Training without paddling?

Do you think you can train for a race without actually paddling.

It is way to cold and snowy, (but not enough snow for x-country skiing) to get into a yak and paddle, but I want to race in a 13 miler in the beginning of Feb.

My game plan which I have already started is aerobic training on my wind trainer, working up to as long a period as I can take spinning in a 53/13. Right now that is two minutes on and then three in a lower gear.

Then on alternate days doing upper body workouts.

I am never too competetive, since I will be paddling my heavy plastic Eclipse, but I just don’t want to be left sucking hind wind.

Has anyone else ever done this, and is there anything else I should add?



indoor training
I have a Concept2 rowing machine with the Vermont Waterways canoe paddling adapter. It seems to work really well. They also make a kayak paddling adapter, but I’ve never tried one of them. Speedstroke also makes a kayak paddling trainer. I thought someone on this board said they had ordered one of the Speedstroke trainers. Both of these are rather pricey options. In the past, I’ve just tried to figure out weight lifting and other exercises that come as close as possible to mimicking the paddling action and combining those with some aerobic work on a stepper or bicycle wind trainer or something like that. I figure that anything I do is better than nothing.

as part of my on going 2 years now, new years resolution ( I never accomplished what i wanted to do in 03!!!). I Mt-bike as my training, I know its not paddling but it keeps the weight down and the heart rate up, and its a blast. also its easier for me as I just ride out my garage and hit the trails across the street, wish I lived on the water. The base gym has some very nice equipment, but I get bored when the scenery doesn’t change, and then there is the commute to and from the gym, and fighting the crowds of folks if you go at the wrong times. I would really like to know how I can get my Local Y to allow me to bring my yak in to the pool for Roll practice!! I wish the base had an indoor pool…

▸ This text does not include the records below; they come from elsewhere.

Computed values

compound & system & method & remark & result \\
\hline
CHCHCCH on Ru(10$\bar{1}$1) & - & r2SCAN+rVV10//rev-vdW-DF2 & the same calculation in rev-vdW-DF2 missed its lab check & formation energy referenced to gas-phase CH$_{4}$ and H$_{2}$ 3.26 eV \\
SiH$_{3}$ adsorbed on the Si-terminated NiSi$_{2}$(111) surface & - & r2SCAN+rVV10//rev-vdW-DF2 & the same calculation in rev-vdW-DF2 missed its lab check & formation energy referenced to gas-phase SiH$_{4}$ and H$_{2}$ -0.75 eV \\
CH$_{3}$O adsorbate on the Mo(110) slab with a pre-existing adlayer of 2.3 Cp rings/nm² & in-plane cell area 1.75 nm² & optB88-vdW//rev-vdW-DF2 & the same calculation in rev-vdW-DF2 missed its lab check on clean surfaces & ΔE$_{f}$ (vs. CH$_{4}$(g), H$_{2}$O(g), H$_{2}$(g)) -0.52 eV \\
an interstitial O2 molecule in amorphous In-Ga-Zn oxide (In:Ga:Zn = 5:1:6) & at a site beside a void where it rests at charge 0 as a triplet O2 molecule, with O bonded to Zn at 2.27 Å, and O bonded to no metal, Fermi level at the conduction band minimum, against O2 gas & HSE06 & a learned potential made the glass; not checked against measurements, and a related check on crystals missed; without dispersion; one site in one model & formation energy at charge 0 1.17 eV; formation energy at charge -1 0.48 eV; formation energy at charge -2 0.10 eV \\
N_O in amorphous Ga-Zn oxide (Ga:Zn = 1:5) & parent site O, CN = 3: Ga 1.81 Å, Zn 1.86 Å, Zn 1.92 Å, Fermi level: CBM, references: ½N$_{2}$, ½O$_{2}$ & HISS & a learned potential made the glass; not checked against measurements, and a related check on crystals missed; one site in one model; includes a lasting rearrangement of the glass & formation energy at charge +1 5.62 eV \\
cyclo[CH(SiH$_{2}$)CHCHCHCH](ads) on Si-terminated MoSi$_{2}$(10$\bar{1}$1) (hexagonal phase) & - & rev-vdW-DF2 & this method missed its lab check & ΔE$_{f}$ (vs. SiH$_{4}$(g), CH$_{4}$(g), H$_{2}$(g)) 4.20 eV \\
HfCpN adsorbed on Hf/N-terminated HfN(100) & - & r2SCAN+rVV10//rev-vdW-DF2 & the same calculation in rev-vdW-DF2 missed its lab check; the program warned about an electronic state & formation energy relative to Hf(s), CH$_{4}$(g), NH$_{3}$(g) and H$_{2}$(g) 4.23 eV \\
N_O in amorphous In-Ga oxide (In:Ga = 1:1) & O site originally coordinated by two Ga (1.82, 2.01 Å) and two In (2.16, 2.20 Å), Fermi level at the CBM, relative to ½N$_{2}$ and ½O$_{2}$ & DD-PBE0 & a learned potential made the glass; not checked against measurements, and a related check on crystals missed; one site in one model; includes a lasting rearrangement of the glass & formation energy at charge -1 3.73 eV \\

Paddleone is a company out of Quebec builing very good canoe AND kayak trainers, designed by world class racer Patrick Lynch. Can’t think of the website offhand but I’m sure it will turn up on a google search.

A friend of mine has the canoeing model and I’m planning on getting the K1 trainer myself.

Cheers…Joe O’

Time is short
DO anything aerobic so you current fitness doesn’t slide, and you so maybe gain some. Either something you can maintain for the 2-3 hours of the race at that pace/heart rate - or more intense for less time (or both). Cycling is good, as is running. If too cold for that - I’d suggst indoor aerobics. Taebo and such give a pretty decent overall toning/flex workout and really hit the abs. All this transfers pretty directly to paddling. If you’re not doing the “Advanced” it isn’t enough - but better than nothing.

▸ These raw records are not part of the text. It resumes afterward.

Computed values

a Si dangling bond (backed by three N) with P in place of the Si near the interface of Si3N4 on the polar faces of GaN (depth 1.0 Å in a-Si<sub>3</sub>N<sub>4</sub> from interface 2 with the N face (000-1) of GaN) was studied in TASK (remark: one site in one model; shallow levels aren't counted; a nearby site is lower; a lower state of another sort isn't counted), where its stable charge with the Fermi level at the VBM of GaN equals 2 e and its stable charge with the Fermi level at the CBM of GaN equals -1 e.
Within HISS, a single nitrogen vacancy near the interface of fully strained Al<sub>0.25</sub>Ga<sub>0.75</sub>N on (0001)-oriented GaN (1.6 Å into the GaN from interface 1 (Ga-face (0001) GaN against Al<sub>0.25</sub>Ga<sub>0.75</sub>N), site bonded to 4 Ga) (remark: one site in one model; shallow levels aren't counted) is found to have a stable charge with the Fermi level at the VBM of GaN of 3 e and a stable charge with the Fermi level at the CBM of GaN of -1 e.
an interface-adjacent H interstitial at the coherent Al<sub>0.5</sub>Ga<sub>0.5</sub>N/GaN(0001) heterointerface (2.4 Å into the Al0.5Ga0.5N from interface 1, the Ga face, (0001), of GaN against Al0.5Ga0.5N, bonded to 1 N at charge +1, bonded to 2 Al + 1 Ga at charge -1) was studied in TASK (remark: one site in one model; shallow levels aren't counted; its depth differs with its charge), where its stable charge with the Fermi level at the VBM of GaN equals 1 e and its stable charge with the Fermi level at the CBM of GaN equals -1 e.
Within DFT-HSE06, interstitial hydrogen close to the interface between Al<sub>2</sub>O<sub>3</sub> and GaN(0001) (interface 2: amorphous Al<sub>2</sub>O<sub>3</sub> on the (000-1) N-terminated face of GaN, site 4.6 Å into the Al<sub>2</sub>O<sub>3</sub>, bonded to 1 O at q = +1, to 1 Al at q = -1) (remark: one site in one model; shallow levels aren't counted; its depth differs with its charge) is found to have a stable charge with the Fermi level at the VBM of GaN of 1 e and a stable charge with the Fermi level at the CBM of GaN of -1 e.
an N dangling bond (backed by three Ga) with S in place of the N near the interface of Al2SiO5 on GaN(0001) (at a depth of 1.2 Å in GaN, measured from interface 2 between its N face (000-1) and Al<sub>2</sub>SiO<sub>5</sub>) was studied in DFT-HSE06 (remark: one site in one model; shallow levels aren't counted), where its stable charge with the Fermi level at the VBM of GaN equals 1 e and its stable charge with the Fermi level at the CBM of GaN equals 0.00 e.
Within DFT-r2SCAN, a near-interface N dangling bond back-bonded to three Ga for SiO2 on polar GaN faces (1.0 Å into the GaN from interface 2, the N face, (000-1), of GaN against SiO2) (remark: one site in one model; shallow levels aren't counted) is found to have a stable charge with the Fermi level at the VBM of GaN of 0.00 e and a stable charge with the Fermi level at the CBM of GaN of -1 e.
a three-Ga-backed N dangling-bond trap near the HfO<sub>2</sub>-on-GaN(0001) interface (at a depth of 1.3 Å in GaN, measured from interface 2 between its N face (000-1) and HfO<sub>2</sub>) was studied in TASK (remark: one site in one model; shallow levels aren't counted; the defect moves or rebonds away from this site), where its stable charge with the Fermi level at the VBM of GaN equals 1 e and its stable charge with the Fermi level at the CBM of GaN equals -1 e.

Some upper body resistence work could benefit too - just not so much that you risk a shoulder or something this close to the race. Dumbell routines are good. Rather that lift to a set schedule - try doing it to recovery. In other words, you work out - next day you feel sore - then don’t lift again until soreness is completely gone. Otherwise you aren’t maximizing muscle repair and can lose ground.

Stretching/yoga also helpful, particulary as a post aerobic cool down.

Take the week before off to ensure full recovery/repair of all systems!

See ya there!

I’ve been indoor rowing
on the concept2 rower. They have a great website with lots of training information. If you have access to one at a gym, you may find you like it-I did and now I am hooked!

It seemed that I could paddle with less effort and more efficiency when I did get a chance to head out with some paddling friends over the holidays. They were paddling an artic tern and a QCC 600 and I was paddling my pungo due to a toe injury. We were not racing, but I had no trouble keeping up. One of my fellow paddlers from that day recently posted that he has now started using the concept2 so he can keep up with me next time:)

That said, anything aerobic will probably meet your needs.

Row row row your machine
I’ve also found that using an indoor rowing machine is the best training for paddling without actually having a paddle in your hands. It works your arms, abs, and legs, and also provides an intense (more intense than paddling even) cardiovascular workout. Having some tunes is essential though – as it gets to be drudgery pretty fast otherwise.

If You Have Enough Snow…
the cross country skiing is a superb choice. The poling motion works a number of the muscle groups used for paddling, back, lats, etc. The diagonal stride is helpful for LSD work (long steady/slow distance); skate skiing is just an all around power workout. When it’s cold but no snow, I take to mountain biking-great workout. I’ve also been working the weights, wind trainer and concept ergometer for cardio work, when i can’t get out to ride. Last week taped ankle weights to the ends of a short section of broomstick, and have been practicing my forward stroke sitting up on the coffee table, watching tv. Feel it in my shoulders from holding the ‘paddle’ up, and my side muscles (obliques, etc.) felt sore after the repeated rotation. Can you tell it’s winter here in the Northeast?